Skip overclocking if:
- Running at 80+ °C already without overclock
- Using Pi in a sealed enclosure
- Deployed remotely and can't monitor it
- Running 24/7 on battery—extra power draw drains it faster
Troubleshooting
Pi won't boot after overclock This is why you backed up config.txt. Boot into recovery:
sudo cp /boot/firmware/config.txt.backup /boot/firmware/config.txt
sudo reboot
Temperature stuck high (>85°C) Your cooler isn't making contact. Remove and reapply thermal pad, ensuring heatsink sits flush. Test with heatsink only (no fan) to isolate the issue.
Crashes under load, stable at rest
Reduce arm_freq or over_voltage by one notch. Pi 4 is usually stable at 1950 MHz with voltage 2–4; pushing to 2000 MHz requires voltage 4–6.
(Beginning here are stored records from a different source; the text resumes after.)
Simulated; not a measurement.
{"formula": "K3SmGa3B12S12I", "space_group": "P6_322", "property": "relaxed structure and ground state", "method": {"name": "r²SCAN", "program": "our DFT code", "spin_orbit_shift_from": {"band gap": "r²SCAN+SOC in VASP", "formation energy": "r²SCAN+SOC in VASP"}, "in_general": "The crystal is relaxed with density functional theory in our DFT code, a plane-wave PAW code, using r²SCAN, a meta-GGA functional, with spin. DFT starts from a learned potential's guess (PET-MAD or PET-OMat) where that lies near the starting structure, and from the starting structure too where the guess goes far. A few collinear magnetic orders are tried wherever a moment survives, and the relaxation keeps the starting symmetry unless such an order lowers it. All this is at 0 K, for perfectly ordered crystals, without zero-point energy, spin–orbit coupling, a Hubbard U or long-range dispersion forces.", "caveats": ["Sm's empty 4f level may really lie below the conduction band, and narrow the gap.", "Holding 4f in the core leaves false steps in formation energy. Beyond La's own error against measurement, our sesquioxides in plain r²SCAN are bound too weakly by 0.4 eV for each Pr, 0.25 for Nd and 0.1 for Sm, and too strongly by up to 0.1 for Tb to Er and 0.2 for Tm.", "The steps are smaller in alloys. The energy above competing phases mostly cancels these steps. A frozen 4f shell overstates the lanthanides' contraction. In our r²SCAN tests against measured cells, insulators' volumes were typically 2% too large with Pr or Nd and 1 to 2% too small with Dy to Tm, against 0.5% too large with Y, La or Lu.", "Our PAW files hold the 4f electrons of Sm in the core, as those of a trivalent ion, so its 4f moments and levels are left out unless a method treats that shell by name."]}, "notes": ["Sm is calculated as trivalent, with its 4f electrons held in the core, so their moment and levels are left out. Its PAW file is pslibrary's, regenerated by Quantum ESPRESSO 7.5's atomic code with an added f projector that was set by agreement with VASP.", "Holding 4f in the core leaves false steps in formation energy. Beyond La's own error against measurement, our sesquioxides in plain r²SCAN are bound too weakly by 0.4 eV for each Pr, 0.25 for Nd and 0.1 for Sm, and too strongly by up to 0.1 for Tb to Er and 0.2 for Tm. Gd's and Lu's, with 4f in the valence, are 0.15 and 0.2 too weak on that scale. The steps are smaller in alloys. The energy above competing phases mostly cancels these steps. A frozen 4f shell overstates the lanthanides' contraction. In our r²SCAN tests against measured cells, insulators' volumes were typically 2% too large with Pr or Nd and 1 to 2% too small with Dy to Tm, against 0.5% too large with Y, La or Lu. Sm's empty 4f level may really lie below the conduction band, and narrow the gap."], "structure": {"cell": {"a": 12.94, "c": 9.311}, "sites": [["K", "6g", 0.782, 0, 0], ["Sm", "2c", "1/3", "2/3", 0.25], ["Ga", "6g", 0.4601, 0, 0], ["B", "12i", 0.2047, 0.5365, 0.7842], ["B", "12i", 0.2527, 0.5889, 0.6064], ["S", "12i", 0.0671, 0.3936, 0.8212], ["S", "12i", 0.1589, 0.5072, 0.447], ["I", "2b", 0, 0, 0.25]], "relaxed_in": "r²SCAN", "starting_structure": "a measured one from the Crystallography Open Database", "before_relaxation": {"space_group": "P6_322", "cell": {"a": 12.921, "c": 9.318}, "sites": [["K", "6g", 0.7851, 0, 0], ["Sm", "2c", "1/3", "2/3", 0.25], ["Ga", "6g", 0.4618, 0, 0], ["B", "12i", 0.2034, 0.5358, 0.7832], ["B", "12i", 0.2504, 0.5879, 0.6062], ["S", "12i", 0.0645, 0.393, 0.8205], ["S", "12i", 0.1592, 0.5067, 0.4459], ["I", "2b", 0, 0, 0.25]]}}, "values": {"volume_Å3_per_atom": 21.1, "density_g_per_cm3": 2.75, "formation_energy_eV_per_atom": -0.936, "band_gap_eV": 2.78, "least_direct_gap_eV": 2.78, "formation_energy_with_spin_orbit_eV_per_atom": -0.934, "band_gap_with_spin_orbit_eV": 2.77, "magnetic_order_without_4f_moments": "none"}, "measured": ["Measured at an unlisted temperature: a = 12.921 Å and c = 9.318 Å (Guo et al., Chemical Communications, 2009; COD 7104623). The relaxed volume is 0.2% larger. In the measured cell, the relaxed fractional coordinates put every atom within 0.04 Å of its measured place."], "notes_on_the_results": {"notes": ["Relaxed K₃SmGa₃B₁₂S₁₂I: space group P6_322, 64 atoms in the primitive cell, 21.10 Å³ per atom, 2.75 g/cm³", "Neighbours: K has 4 S (2 at 3.28 and 2 at 3.59 Å) and 2 I at 3.66 Å [2 more S at 4.02 Å]. Sm has 6 S at 2.84 Å [SmS₆ octahedron, angles 83 to 102°]. Ga has 4 S (2 at 2.24 and 2 at 2.35 Å) [GaS₄ tetrahedron, angles 104 to 117°]. B1 and B2 have 5 B at 1.76 to 1.82 Å and 1 S at 1.85 to 1.87 Å. S1 has 1 B at 1.85 Å, 1 Ga at 2.24 Å (B–S–Ga 97°) and 1 K at 3.59 Å. S2 has 1 B at 1.87 Å, 1 Ga at 2.35 Å (B–S–Ga 96°), 1 Sm at 2.84 Å and 1 K at 3.28 Å. I has 6 K at 3.66 Å.", "Formation energy: −0.936 eV per atom, from bcc K (space group Im-3m), rhombohedral Sm (space group R-3m), α-Ga (space group Cmce), α-rhombohedral B (space group R-3m), orthorhombic S₈ (space group Fddd) and solid I₂ (space group Cmce).", "Magnetism: no moments survive from a start with parallel spins. Sm's 4f moment is left out, since its 4f electrons are held in the core.", "Band gap (r²SCAN): 2.78 eV, direct, at Γ.", "Band gap in VASP's r²SCAN, with spin–orbit coupling: 2.78 eV, against 2.79 eV without it. The same change would take the gap in our DFT code's r²SCAN to 2.77 eV, and leave it direct, or nearly so.", "In VASP's r²SCAN the coupling raises the formation energy by 0.002 eV per atom, which would take the value in our DFT code's r²SCAN to −0.934."]}, "run_times": {"this_calculation": ["The learned potential PET-OMat, first guess at the structure, which DFT may not use (64 atoms): 14 s on 4 vCPUs (Intel Xeon).", "Our DFT code, r²SCAN single point, 2 runs (64 atoms): 21 s (12 k-points, spin-polarised) and 68 s (36 k-points) on 16 vCPUs.", "Our DFT code, r²SCAN relaxation (64 atoms, 12 k-points, 6 steps): 22 s on 16 vCPUs (AMD EPYC).", "Our DFT code, r²SCAN single point with band energies, 2 runs (64 atoms, 12 k-points): 23 s (bands at 3 k-points) and 58 s (bands at 28 k-points) on 16 vCPUs."]}}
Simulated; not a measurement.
{"formula": "Tl5NbS4Cl2", "space_group": "Amm2", "property": "relaxed structure and formation energy", "method": {"name": "r²SCAN+rVV10", "program": "our DFT code"}, "notes": ["A learned potential took the relaxation's first steps, and DFT finished it. No distortion of lower symmetry was looked for, except any that an order of spins or orbitals brings, so the crystal may be unstable against one.", "The values with spin–orbit coupling rest on a further run, with no atom moved. All the others leave it out. In our tests on six compounds, our DFT code and VASP differed by 0.01 eV per atom on average in the coupling's effect on the formation energy.", "The hull is built from a list of measured and predicted phases of these elements, in the same method. Most of those were relaxed by a learned potential and then loosely by DFT, which in a few left the potential's cell as it was.", "In our tests the cohesive energies of 22 transition metals missed by 0.4 eV per atom on average, and a compound carries its elements' errors in proportion.", "Without spin–orbit coupling, which lowers free atoms of Tl, Pb, Bi and Po, the cohesive energy is too high.", "A label such as Tl1 counts that element's sites, in the structure's order.", "Our list of phases has no other structure of this formula, so none was compared.", "The gap in r²SCAN+rVV10 is typically 20 to 30% too narrow, by our tests.", "With spin–orbit coupling a gap in r²SCAN+rVV10 is usually too narrow, so it needn't be nearer the real one than the gap without."], "values": {"formation_energy_eV_per_atom": -0.869, "energy_above_hull_meV_per_atom": 50, "cohesive_energy_eV_per_atom": 3.66, "band_gap_eV": 1.96, "gap_is_direct": false, "least_direct_gap_eV": 2.09, "density_g_per_cm3": 5.95, "volume_Å3_per_atom": 30.54, "magnetic_order": "none", "formation_energy_with_spin_orbit_eV_per_atom": -0.802, "band_gap_with_spin_orbit_eV": 1.77, "least_direct_gap_with_spin_orbit_eV": 2.02, "dimensions_of_bonding": 3, "is_polar": true, "nearest_neighbours_Å": {"Nb–S": 2.27, "Tl–S": 3.03, "Tl–Cl": 3.04}, "neighbours": {"Tl1": "2 S at 3.03 Å and 4 Cl (2 at 3.04 and 2 at 3.24 Å)", "Tl2": "4 S at 3.09 to 3.49 Å, 2 Cl at 3.20 and 3.27 Å and 1 Tl at 3.76 Å", "Nb": "4 S (2 at 2.27 and 2 at 2.28 Å) [NbS₄ tetrahedron]", "S1": "1 Nb at 2.28 Å and 5 Tl (1 at 3.03, 2 at 3.19 and 2 at 3.49 Å)", "S2": "1 Nb at 2.27 Å and 4 Tl (2 at 3.09 and 2 at 3.25 Å)", "Cl": "6 Tl at 3.04 to 3.27 Å"}, "shortest_distances_of_other_pairs_Å": {"Tl–Nb": 3.84}, "lowest_mixture_of_other_formulas": [{"formula": "Tl3NbS4", "space_group": "I-43m", "share_of_atoms": 0.667, "formation_energy_eV_per_atom": -0.772, "structure_is_from": "the Materials Project"}, {"formula": "TlCl", "space_group": "Pm-3m", "share_of_atoms": 0.333, "formation_energy_eV_per_atom": -1.214, "structure_is_from": "the Materials Project"}], "energy_above_that_mixture_meV_per_atom": 50}, "structure": {"cell": {"a": 9.764, "b": 9.772, "c": 7.682}, "sites": [["Tl", "2a", 0, 0, 0], ["Tl", "8f", 0.2571, 0.1926, 0.4383], ["Nb", "2b", 0.5, 0, 0.8949], ["S", "4c", 0.3064, 0, 0.0615], ["S", "4e", 0.5, 0.1919, 0.7274], ["Cl", "4d", 0, 0.2121, 0.7103]], "relaxed_in": "r²SCAN+rVV10", "before_relaxation": {"source": "a calculated one from the Alexandria database", "space_group": "Amm2", "cell": {"a": 9.834, "b": 10.193, "c": 8.047}, "sites": [["Tl", "2a", 0, 0, 0], ["Tl", "8f", 0.2595, 0.2047, 0.4749], ["Nb", "2b", 0.5, 0, 0.9275], ["S", "4c", 0.3081, 0, 0.0904], ["S", "4e", 0.5, 0.1862, 0.7674], ["Cl", "4d", 0, 0.2294, 0.7416]]}}, "notes_on_the_results": {"notes": ["Through its 2 S and 4 Cl, Tl1 shares faces with 4 Tl, edges with 4 Tl, and corners with 8 Tl (Tl–Cl–Tl 115 to 163°) and 2 Nb. Through its 4 S and 2 Cl, Tl2 shares faces with 3 Tl, edges with 3 Tl and 1 Nb, and corners with 9 Tl (Tl–S/Cl–Tl 65 to 166°) and 2 Nb. Through its 4 S, Nb shares edges with 4 Tl, and corners with 10 Tl.", "The formation energy is relative to hcp Tl, bcc Nb, orthorhombic S₈ and Cl₂ molecules.", "No moments survive from a start with parallel spins.", "The band gap is indirect, from the zone-boundary point k = (0.5, 1, 0) to the zone-boundary point k = (0.5, 0.5, 0.5). The least direct gap lies at the zone-boundary point k = (0.5, 1, 0). Here k is in the reciprocal axes of the conventional cell."], "on_the_method": {"known_error": "On compounds with a large volume per atom in our tests, it missed measured formation enthalpies by 0.06 eV per atom and volumes by 1.7% on average. Its competing phases and elements may have used any of our builds. Put on one zero, their energies agreed within 0.13 meV per atom in nine of ten, but about one magnetic run in fifty ended in another state."}}, "run_times": {"relaxation_and_ground_state": ["The learned potential PET-MAD, first guess at the structure, which DFT may not use (12 atoms): 12 s on 4 vCPUs (AMD EPYC).", "Our DFT code, r²SCAN+rVV10 single point, 2 runs (12 atoms): 14 s (18 k-points) and 20 s (32 k-points, spin-polarised) on 4 vCPUs (Intel Xeon).", "Our DFT code, r²SCAN+rVV10 relaxation, 2 runs (12 atoms): 11 s (108 k-points, 2 steps) and 15 s (32 k-points, 10 steps) on 16 vCPUs (Intel Xeon).", "Our DFT code, r²SCAN+rVV10 single point with band energies (12 atoms, 32 k-points, bands at 55 k-points): 10 s on 16 vCPUs (Intel Xeon).", "Our DFT code, r²SCAN+rVV10 single point with band energies (12 atoms, 32 k-points, bands at 27 k-points): 32 s on 4 vCPUs (Intel Xeon).", "Our DFT code, r²SCAN+rVV10+SOC single point with band energies, 2 runs (12 atoms, 18 k-points): 12 s (bands at 11 k-points) and 16 s (with a search for the band edges over many further k-points) on 16 vCPUs (Intel Xeon).", "Together these used 22 vCPU-minutes."]}}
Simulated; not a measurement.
{"formula": "Be4Si2O7(OH)2", "space_group": "Cmc2_1", "property": "relaxed structure and ground state", "method": {"name": "revPBE", "program": "dft", "in_general": "The crystal is relaxed with density functional theory in a plane-wave PAW code, using revPBE, a GGA functional, with spin. DFT starts from a learned potential's guess (PET-MAD or PET-OMat) where that lies near the starting structure, and from the starting structure too where the guess goes far. A few collinear magnetic orders are tried wherever a moment survives, and the relaxation keeps the starting symmetry unless such an order lowers it. All this is at 0 K, for perfectly ordered crystals, without zero-point energy, spin–orbit coupling, a Hubbard U or long-range dispersion forces."}, "values": {"volume_Å3_per_atom": 9.51, "density_g_per_cm3": 2.45, "formation_energy_eV_per_atom": -2.327, "band_gap_eV": 5.78, "least_direct_gap_eV": 5.9, "magnetic_order": "none"}, "structure": {"cell": {"a": 8.87, "b": 15.65, "c": 4.657}, "sites": [["Be", "8b", 0.1748, 0.0513, 0], ["Be", "8b", 0.1754, 0.2808, 0.4943], ["H", "4a", 0, 0.1282, 0.8069], ["H", "4a", 0, 0.2039, 0.2937], ["Si", "8b", 0.176, 0.3846, 0.9963], ["O", "4a", 0, 0.0827, 0.9485], ["O", "4a", 0, 0.2491, 0.4367], ["O", "4a", 0, 0.4111, 0.9424], ["O", "8b", 0.2117, 0.2916, 0.8413], ["O", "8b", 0.2149, 0.0424, 0.347], ["O", "8b", 0.2153, 0.3749, 0.3407]], "relaxed_in": "revPBE", "starting_structure": "a measured one from the Crystallography Open Database", "before_relaxation": {"space_group": "Cmc2_1", "cell": {"a": 8.713, "b": 15.268, "c": 4.568}, "sites": [["Be", "8b", 0.1726, 0.0525, 0], ["Be", "8b", 0.1736, 0.2798, 0.4947], ["H", "4a", 0, 0.1325, 0.7968], ["H", "4a", 0, 0.2006, 0.2641], ["Si", "8b", 0.1749, 0.3859, 0.9978], ["O", "4a", 0, 0.0876, 0.9416], ["O", "4a", 0, 0.2447, 0.4315], ["O", "4a", 0, 0.4153, 0.9354], ["O", "8b", 0.2062, 0.2909, 0.845], ["O", "8b", 0.2095, 0.043, 0.3503], ["O", "8b", 0.2101, 0.3757, 0.3438]]}}, "measured": ["Measured at an unlisted temperature: a = 8.713 Å, b = 15.268 Å and c = 4.568 Å (Downs and Ross, American Mineralogist 72, 979, 1987; COD 9001104). The relaxed volume is 6.4% larger. In the measured cell, the relaxed fractional coordinates put every atom but H within 0.09 Å of its measured place, and every H within 0.15 Å. A measured place of H is often rough, above all where it was found with X-rays, which hardly see H and put it too near the atom that it is bonded to."], "notes_on_the_results": {"notes": ["Relaxed Be₄Si₂O₇(OH)₂: space group Cmc2_1, 34 atoms in the primitive cell, 9.51 Å³ per atom, 2.45 g/cm³", "Neighbours: Be1 and Be2 have 4 O at 1.64 to 1.68 Å [BeO₄ tetrahedron, angles 106 to 114°]. H1 has 1 O at 0.97 Å, and faces 1 O at 2.56 Å (O–H···O 180°). H2 has 1 O at 0.97 Å, and faces 1 O at 2.49 Å (O–H···O 177°). Si has 4 O (1 at 1.63, 2 at 1.65 and 1 at 1.66 Å) [SiO₄ tetrahedron]. O1 and O2 have 1 H at 0.97 Å and 2 Be at 1.64 to 1.65 Å (Be–O–Be 140 to 141°). O3 has 2 Si at 1.63 Å (146° apart). O4, O5 and O6 have 1 Si at 1.65 to 1.66 Å and 2 Be at 1.66 to 1.68 Å. The shortest Be–Be distance is 2.83 Å, Be–Si 2.83 Å and Si–Si 3.12 Å.", "Formation energy: −2.327 eV per atom, from hcp Be (space group P6_3/mmc), H₂ molecules, Si (space group Fd-3m) and O₂ molecules.", "Magnetism: no moments survive from a start with parallel spins.", "Band gap (revPBE): 5.78 eV, indirect, from a point near k = (0.51, 0.18, 0.38) to Γ. The least direct gap is 5.90 eV, at Γ. Here k is in the reciprocal axes of the conventional cell."]}, "run_times": {"this_calculation": ["The learned potential PET-MAD, first guess at the structure, which DFT may not use (34 atoms): 13 s on 4 vCPUs (AMD EPYC).", "revPBE single point, 2 runs (34 atoms): 12 s (32 k-points, spin-polarised) and 18 s (120 k-points) on 4 vCPUs (AMD EPYC).", "revPBE relaxation (34 atoms, 32 k-points, 8 steps): 15 s on 4 vCPUs (AMD EPYC).", "revPBE single point with band energies (34 atoms, 32 k-points, bands at 58 k-points): 9 s on 16 vCPUs (AMD EPYC).", "revPBE single point with band energies (34 atoms, 32 k-points, bands at 19 k-points): 11 s on 4 vCPUs (AMD EPYC).", "Together these used 7.0 vCPU-minutes."]}}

Thermal throttling kicks in mid-test
GPU is competing for cooling. Reduce gpu_freq or improve air flow. Pi 5 handles this better with dynamic thermal management.
Summary
Conservative overclocking (Pi 4 to 1950 MHz, Pi 5 to 3000 MHz) with passive cooling adds noticeable performance for demanding workloads. Test thoroughly and monitor temps—the 20–30% speed gain isn't worth a dead Pi. For production deployments, keep stock settings and invest in better code optimization instead.